Task objective - Verbatim, and with nothing else, reproduce the data below from its first line through the line containing "SiC (carborundum) (#156), P".
**** Data
ordered In0.5Al0.5P0.75As0.25 (#25) by WC -> calculated smallest direct gap 1.368 eV
cubic perovskite silver tantalate by PBE -> calculated smallest direct gap 2.288 eV
Ca2ZrSnO6 (#123) by GW (G0W0@PBE) -> calculated smallest direct gap 4.391 eV
SiC (carborundum) (#156), P = 4.5 GPa by PBE0@PBE -> calculated smallest direct gap 4.568 eV [measured: SiC (cubic, F-43m) at ambient pressure: smallest direct gap = 6.0 eV (300 K)]
cubic zinc-blende aluminium nitride, lattice parameters set to GaN values by HSE06 -> calculated smallest direct gap 4.746 eV [measured: AlN (F-43m): smallest direct gap = 5.93 eV (film, spectroscopic ellipsometry)]
alpha-trigermanium tetranitride by PBEsol -> calculated smallest direct gap 2.232 eV
Hf2ZrGeO8 (#25), lattice parameters set to Hf2ZrNbO8 values by PBEsol -> calculated smallest direct gap 0.845 eV
RbH (rubidium hydride) (#225), lattice parameters set to KH values by HSE06 -> calculated smallest direct gap 3.726 eV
Computed values

* rutile tin dioxide, Hg substituting for Sn, charge -2, atom: Sn with 6 O at 1.98 to 2.09 Å, 3.2 Å from the defect: PBEsol ΔSCF on r2SCAN geometries (remark: such values missed their lab check, which had only other elements) change in tin 3d binding energy from its perfect-crystal value -0.99 eV
* c-silicon, F-Sn pair (F_i–Sn_Si), charge -1, atom: Sn with 4 Si at 2.55 to 2.61 Å, part of the defect: HSE06 ΔSCF on r2SCAN geometries (remark: such values missed their lab check, which had only other elements; one k-point can split like atoms by about 0.3 eV) ΔEB(Sn 3d) relative to Sn_Si (q = 0) -0.62 eV
* α-quartz SiO2 (P3221), Sn on Si's site next to interstitial O, charge 0, atom: Sn with 5 O at 1.92 to 2.39 Å, part of the defect: PBEsol ΔSCF on r2SCAN geometries (remark: such values missed their lab check, which had only other elements) ΔEB(Sn 3d) relative to Sn_Si (q = 0) 0.00 eV
* wurtzite zinc oxide, Sn-S pair (Sn_Zn–S_O), charge +2, atom: Sn with 4 O at 2.00 to 2.15 Å and 1 S at 2.41 Å, part of the defect: PBEsol ΔSCF on r2SCAN geometries (remark: such values missed their lab check, which had only other elements) ΔEB(Sn 3d) relative to Sn_Zn (q = +2) -0.42 eV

First-principles data

antiperovskite AlTi₃N
functional: r²SCAN
volume per atom: 13.9 Å3/atom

Computed values

Q: What does rev-vdW-DF2 give for H₂* on Rh(111)?
A: The minimum adsorbate–surface H–Rh distance is 1.67 angstrom and the internal H-H bond length of the adsorbate is 0.95 angstrom.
Task: estimate the SevenNet-l3i5 (machine-learned potential) result for wurtzite gallium monophosphide in P6_3mc, No. 186 (+1.8% shear strain between [0001] and [11-20]).
Answer: strain energy 0.692 meV atom⁻¹ and shear stress σs 0.589 GPa

Q: What does r²SCAN give for rhombohedral Sr3YSi8 in R32, No. 155?
A: The ΔEf is -0.39 eV per atom.

Q: What does LAK give for rhombohedral SbFeNAs in R3m, No. 160 (remark: doubtful)?
A: The DOS near EF (about ±0.2 eV) is 0.515 states/eV per atom and the average Fermi velocity is 6.577 10⁵ m/s.

Task: estimate the GGA-PBE result for orthorhombic ordered In0.5Al0.5As0.5P0.5 in Pmm2, No. 25.
Answer: calculated smallest direct gap 1.105 eV

Task: estimate the PBE+U result for NaBe3NiF9 in P-6c2.
Answer: magnetic moment per atom 0.14 μB per atom

Task: estimate the GGA-PBE result for BaAg2TiSe4 in I222 (-1% biaxial strain in the (010) plane).
Answer: calculated smallest direct gap 0.282 eV

Q: What does PBE+D3(BJ) give for monoclinic W2MoReS8 in Cm, No. 8 (+2% biaxial strain in the (100) plane, other dimensions held)?
A: The mean nearest-neighbour distance is 2.405 Å, the shortest Mo–X distance (X in the first shell) is 2.415 Å and the longest Mo bond length in the first coordination shell is 2.424 Å.

Q: What does LAK give for beta-tin(II) selenide (+1.5% biaxial strain in the (010) plane) (remark: doubtful)?
A: The effective mass of electrons is 0.22 mₑ.

Task: estimate the PBE0 result for tetragonal ScBiO2Te in I4mm, No. 107.
Answer: calculated smallest direct gap 3.080 eV

Q: What does GGA-PBE give for vacancy-ordered double perovskite cesium hexaiodohafnate (+2% biaxial strain in the (110) plane)?
A: The V/N is 50.1 A^3/atom.
In the lab, unstrained Cs2HfI6 (Fm-3m) shows a volume of 43.46 Å³/atom (diffraction).

Task: estimate the GW (G0W0@PBE) result for orthorhombic ordered Sn0.5Si0.5O2 in Cmmm, No. 65.
Answer: calculated bandgap energy 4.14 eV

Task: estimate the MS2 result for trigonal PbReSe4 in P3m1, No. 156 (at 1.5 GPa).
Answer: magnetic moment per atom 0.13 μB per atom

Task: estimate the r²SCAN result for cubic Hg2AuBi in F-43m, No. 216.
Answer: DOS near EF (about ±0.2 eV) 0.520 states/eV per atom and average Fermi velocity 8.150 10⁵ m/s

Q: What does MACE-MPA-0 (machine-learned potential) give for alpha-quartz germanium oxide in P3_221, No. 154?
A: The V/N is 14.4 A^3/atom.
In the lab, GeO2 (P3221) shows a volume of 13.54 Å³/atom (298 K, diffraction).

Task: estimate the GGA-PBEsol result for rhombohedral ordered Na0.75Li0.25Cl0.75I0.25 in R3m, No. 160 (-1% biaxial strain in the (0001) plane).
Answer: out-of-plane strain ε⊥ for the (0001) orientation 0.801 %

Task: estimate the GGA-PBEsol result for tetragonal SrCa6Sn in P4/mmm, No. 123.
Answer: ΔEf -0.19 eV per atom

Calculated properties

Task: estimate the PBE result for a FeCl2(100) slab (space group P42/mnm) (5.9 Å thick film) (remark: not the ground state; doubtful).
Answer: density of states N(E) averaged over approximately E_F ± 0.2 eV 0.848 states/eV per atom

Task: estimate the r²SCAN0 result for a neutral nitrogen-site vacancy in Ge2SiN4 (space group I-42d) (supercell size: 28 atoms).
Answer: computed largest energy gap near the Fermi level 1.881 eV and computed HOMO-LUMO gap 0.000 eV

Task: estimate the PET-OMat-S (machine-learned potential) result for Ag3TaS2Te2 (space group Cmm2).
Answer: formation energy -0.40 eV atom⁻¹

Task: estimate the PBE result for a carbon dopant on a nitrogen site in a sheet of BN (1/16 substitution).
Answer: conduction band minimum below the vacuum level 4.85 eV

Q: What does r2SCAN give for a silicon dopant on an arsenic site (next to 1 Al and 3 Ga) in CuPt-ordered Ga0.5Al0.5As (1/14 substitution)?
A: The computed largest energy gap near the Fermi level is 1.182 eV and the computed HOMO-LUMO gap is 0.000 eV.

Q: What does PBE give for a neutral Zr-on-Ba antisite in cubic BaZrO3 (space group Pm-3m) (40-atom cell) (remark: doubtful)?
A: The net spin magnetic moment per cell is 0.221 Bohr magnetons and the maximum local spin moment is 0.130 Bohr magnetons.

Task: estimate the PBEsol result for a neutral silicon-on-germanium antisite defect in Mg2GeSiN4 (space group Pc) (supercell size: 32 atoms).
Answer: average nearest-neighbor outward relaxation at the defect site -0.099 Å and displacement d_max of the most displaced host atom 0.109 Å

Task: estimate the PBEsol result for a neutral titanium-site vacancy (site 1 of 3) in NbTi3C2Si2 (space group Pmm2) (supercell size: 32 atoms).
Answer: density of states N(E) averaged over approximately E_F ± 0.4 eV 0.652 states/eV per atom

Task: estimate the PBEsol result for the (100) surface of GaAl2As3 (space group I-4m2) (8.0 Å film).
Answer: mean nearest-neighbour distance 2.443 Å, film thickness measured between the outermost atomic centers 6.565 Å and closest atom–atom distance 2.430 Å

Task: estimate the PBE+D3(BJ) result for ordered HfSe0.75S1.25 (space group Cm).
Answer: volume per atom 22.7 Å^3/atom

Task: estimate the PBE result for an AgCu3O2(0001) slab (space group R-3m) (9.2 Å thick film).
Answer: specific surface energy 0.18 J/m2

Q: What does HSE03 give for a two-dimensional (2D) nanosheet of W2MoTe3Se3 (remark: doubtful)?
A: The conduction band minimum below the vacuum level is 3.61 eV.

crystal	space group	case	theory	remark	result	expt.
YSc2Ga2N5	Imm2, orthorhombic	ε = +1.6% along [001], all other strain components zero	DFT-r2SCAN	-	me* 0.36 m₀	-
Fe2RuCd	Fm-3m, cubic	-	DFT (LDA)	-	near-Fermi-level density of states (DOS, window half-width ≈ 0.2 eV) 1.326 states/eV per atom; mean carrier speed at the Fermi energy 1.629 10⁵ m/s; spin polarization around the Fermi energy -55.65 %; largest on-site spin moment 2.589 μ_B	-
W2TeO9	Cmmm	+3% shear strain between [100] and [001]	DFT (LDA)	-	calculated Eg 0.5 eV	-
Ag3Hg3Sn2	Pmm2, orthorhombic	-	PET-OMAD-S (machine-learned potential)	-	formation energy from the elements 0.0 eV atom⁻¹	-
TmLa	P-6m2, hexagonal	under +3.38% shear between [1-100] and [11-20]	DFT-PBE	-	total magnetic moment per atom 0.6 Bohr magnetons per atom	-
TiMoS4	P-6m2, hexagonal	-	GFN1-xTB (tight binding)	doubtful: it relaxed to a cell whose proportions differ from the given one's by over 8%; without LO-TO splitting	highest-frequency Γ mode without LO–TO splitting 396 1/cm	-
Mo	Im-3m	started as bcc	DFT-PBEsol	-	unit-cell edge length a 3.130 Å; crystallographic density Dx 10.39 g/cm^3; mean nearest-neighbour (NN) spacing 2.710 Å; minimum nearest-neighbour distance for Mo 2.710 Å	a = 3.14 Å, density 10240 kg/m³, or 10.24 g/cm³
TiSnS4	P-3m1	-	PBEsol0	-	calculated minimum direct band gap 1.943 eV	-
ordered PdSe0.5Te0.5	P-6m2, hexagonal	-1% (0001) biaxial strain	DFT (LDA)	-	near-Fermi-level density of states (DOS, window half-width ≈ 0.2 eV) 0.542 states/eV per atom	-
Zr2CB	P4/mmm, tetragonal	-	MACE-MPA-0 (machine-learned potential)	-	V/N 14 Å³/atom	-
Au4Ag5Sn3	P3m1, trigonal	(0001) biaxial strain, ε∥ = +2.4%, ε⊥ = 0	DFT-PBEsol	-	near-Fermi-level density of states (DOS, window half-width ≈ 0.4 eV) 0.238 states/eV per atom; avg. in-plane stress (+ = tension) 4.898 GPa	-
ordered In0.8Al0.2P	R3m, rhombohedral	-	DFT (LDA)	-	formation energy from the elements -0.3 eV atom⁻¹	-
α-quartz silicon dioxide	-	-	DFT-PBE	-	V/N 13 Å³/atom	volume 12.55 Å³/atom (diffraction)
LiGa	Fd-3m, cubic	fixed LiAl cell	PBEsol+SOC	-	mean carrier speed at the Fermi energy 6.279 10⁵ m/s	-
Si5GeN8	Pm	+2.4% uniaxial strain along [010], other dimensions held	DFT-PBEsol	-	me* 0.48 m₀	-
In3Cu5O4	Pm, monoclinic	-	MACE-MPA-0 (machine-learned potential)	-	V/N 17 Å³/atom	-
zinc-blende CdTe	F-43m	+1.2% biaxial strain in the (001) plane	SCAN	-	V/N 35 Å³/atom	unstrained CdTe (F-43m): volume 34.01 Å³/atom (diffraction)
ordered Mg0.5Hg0.5O	P3m1, trigonal	-	SevenNet-l3i5 (machine-learned potential)	-	K0 94 GPa	-
rocksalt titanium mononitride	Fm-3m, cubic	(001) biaxial strain, ε∥ = +2%, ε⊥ = 0	DFT-PBEsol	-	mean nearest-neighbour (NN) spacing 2.103 Å; d_min(N–first shell) 2.103 Å; longest N bond length in the first coordination shell 2.145 Å	-
CoNi6Al	P4/mmm	-	DFT-PBE	-	calculated Eg 0.0 eV	-
Hf6CoBi2	P-62m	+3% biaxial strain in the (0001) plane	MS2	-	near-Fermi-level density of states (DOS, window half-width ≈ 0.2 eV) 0.663 states/eV per atom	-
α′-Ag3In	-	-	PET-MAD-S 1.6 (machine-learned potential)	-	wavenumber of the lowest-lying optical phonon at the Brillouin zone centre (negative if imaginary) 92.84 1/cm	-
scandium tantalate	P-4m2, tetragonal	-	DFT-PBE	-	formation energy from the elements -3.0 eV atom⁻¹	-
ordered Hf0.2Zr0.8O2	I4/m, tetragonal	-1.5% (001) biaxial strain	HSE06@PBE	-	calculated minimum direct band gap 5.725 eV	-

Experimentally, EuPd2Si2 (I4/mmm) has a highest zone-centre phonon of 339 cm⁻¹ (tetragonal ThCr2Si2-type, single crystal, 300 K, Raman scattering).
Task: estimate the HSEsol result for EuPd2Si2 (space group I4/mmm) (remark: without LO-TO splitting).
Answer: top optical phonon 353 cm⁻¹

Experimentally, AlSb (F-43m) has a highest zone-centre phonon of 319 cm⁻¹ (infrared reststrahlen reflectivity).
Task: estimate the r²SCAN0 result for AlSb (remark: without LO-TO splitting).
Answer: top optical phonon 324 cm⁻¹

In the lab, NiFe2O4 (alloy, Fd-3m) shows a highest zone-centre phonon of 705 cm⁻¹ (295 K, polarized Raman).
Q: What does BEEF-vdW give for inverse spinel NiFe2O4 (space group Imma, #74) (remark: without LO-TO splitting)?
A: The top optical phonon is 592 cm⁻¹.

In the lab, KMgF3 (Pm-3m) shows a highest zone-centre phonon of 457 cm⁻¹ (at room temperature, by far-infrared reflectivity, on a single crystal).
Q: What does r²SCAN+D3 give for perovskite KMgF3 (space group Pm-3m, #221) (remark: without LO-TO splitting)?
A: The top optical phonon is 490 cm⁻¹.

In the lab, Cs2AgBiBr6 (Fm-3m) shows a highest zone-centre phonon of 177.3 cm⁻¹ (single crystal, multi-wavelength Raman spectroscopy).
Q: What does PET-MAD, harmonic, on a structure that the potential relaxed and DFT didn't give for Cs2AgBiBr6 (space group Fm-3m, #225) (remark: without LO-TO splitting)?
A: The top optical phonon is 174 cm⁻¹.

Q: What does vdW-DF3-opt2 give for 1T-TiSe2 (space group P-3m1, #164) (remark: without LO-TO splitting)?
A: The top optical phonon is 298 cm⁻¹.

Task: estimate the optB86b-vdW result for tetragonal BiOCl (remark: without LO-TO splitting).
Answer: top optical phonon 466 cm⁻¹

When CdF2 (Fm-3m) is measured, the highest zone-centre phonon is 315 cm⁻¹ (300 K, Raman scattering).
Task: estimate the SCAN result for fluorite CdF2 (remark: without LO-TO splitting).
Answer: top optical phonon 304 cm⁻¹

DFT results

RPBE on r2SCAN+rVV10 geometries gives single rhenium atom on free-standing graphene with a four-atom vacancy centred on one C with its three neighbours, its 6 edge atoms each bonded to one H (remark: the same calculation in r2SCAN+rVV10 missed its lab check) an energy relative to an adatom on the pristine sheet (at the transition state for passing through) of -1.25 eV.
RPBE on r2SCAN+rVV10 geometries gives Re adatom on freestanding h-BN monolayer with a one-ring, six-atom pore, 6 rim atoms each bonded to one H (remark: the same calculation in r2SCAN+rVV10 missed its lab check; a lower state that displaces an atom of the sheet isn't counted) an energy relative to an adatom on the pristine sheet (at its deepest site) of 0.18 eV.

Simulation summary

- Pd9Ni2Au [P4/mmm]: DFT-LDA net moment 0.25 μB per atom
- Mn₂YC₂ [I4/mmm, no. 139]: DFT (PBEsol) net moment 0.19 μB per atom
- Pt$_4$Co$_4$Si$_3$Ge [#6]: N12 net moment 0.19 μB per atom
- MnAu3Mg [P21/m], on the lattice of MnAu3Al: HISS net moment 0.90 μB per atom
- Ti$_2$ZrMoSe$_8$ [#10]: mBEEF net moment 0.17 μB per atom
- SnMn4Se2Te3 [I-4m2]: DFT (PBEsol) net moment 1.91 μB per atom
- L12 Ni$_3$In: optB86b-vdW net moment 0.18 μB per atom
- CrCo$_5$ [#65]: DFT (PBEsol) (remark: doubtful) net moment 0.60 μB per atom
- Al₃Co₂Ce [P6/mmm, no. 191]: LDA+SOC net moment 0.01 μB per atom
- MnCu$_5$ [#65]: DFT (PBEsol) net moment 0.64 μB per atom
- Ni$_7$Cu$_3$ [#12]: DFT (r2SCAN) net moment 0.39 μB per atom [experiment: Cu0.3Ni0.7 (alloy): saturation moment per atom = 0.17 μB (150 K, 23.4 nm thick film, at 4.5 kOe, polarized neutron reflectometry)]
- TaNbCo4 [P-3m1], P-3m1 order with 62% unlike pairs: DFT (PBEsol) net moment 0.17 μB per atom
* non-crystalline Al$_{0.54}$Ba$_{0.25}$Si$_{0.16}$Zr$_{0.05}$O$_{1.48}$: r2SCAN+rVV10 (remark: a learned potential made the glass) ε$_∞$ 2.81, ε$_{static}$ 9.41
* non-crystalline Si$_{0.56}$Ge$_{0.23}$Na$_{0.21}$O$_{1.69}$: r2SCAN+rVV10 (remark: a learned potential made the glass) ε$_∞$ 2.30, ε$_{static}$ 5.57
* non-crystalline Hf$_{0.7}$Ba$_{0.3}$O$_{1.7}$: r2SCAN+rVV10 (remark: a learned potential made the glass) ε$_∞$ 3.86, ε$_{static}$ 17.3
* non-crystalline Si$_{0.5}$Al$_{0.36}$Ti$_{0.14}$O$_{1.82}$: r2SCAN+rVV10 (remark: a learned potential made the glass) ε$_∞$ 2.66, ε$_{static}$ 6.32
* amorphous Zr50Bi40Ti10 oxide: r2SCAN+rVV10 (remark: a learned potential made the glass) ε$_∞$ 5.07, ε$_{static}$ 31.6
********
Answer space -
ordered In0.5Al0.5P0.75As0.25 (#25) by WC -> calculated smallest direct gap 1.368 eV
cubic perovskite silver tantalate by PBE -> calculated smallest direct gap 2.288 eV
Ca2ZrSnO6 (#123) by GW (G0W0@PBE) -> calculated smallest direct gap 4.391 eV
SiC (carborundum) (#156), P = 4.5 GPa by PBE0@PBE -> calculated smallest direct gap 4.568 eV [measured: SiC (cubic, F-43m) at ambient pressure: smallest direct gap = 6.0 eV (300 K)]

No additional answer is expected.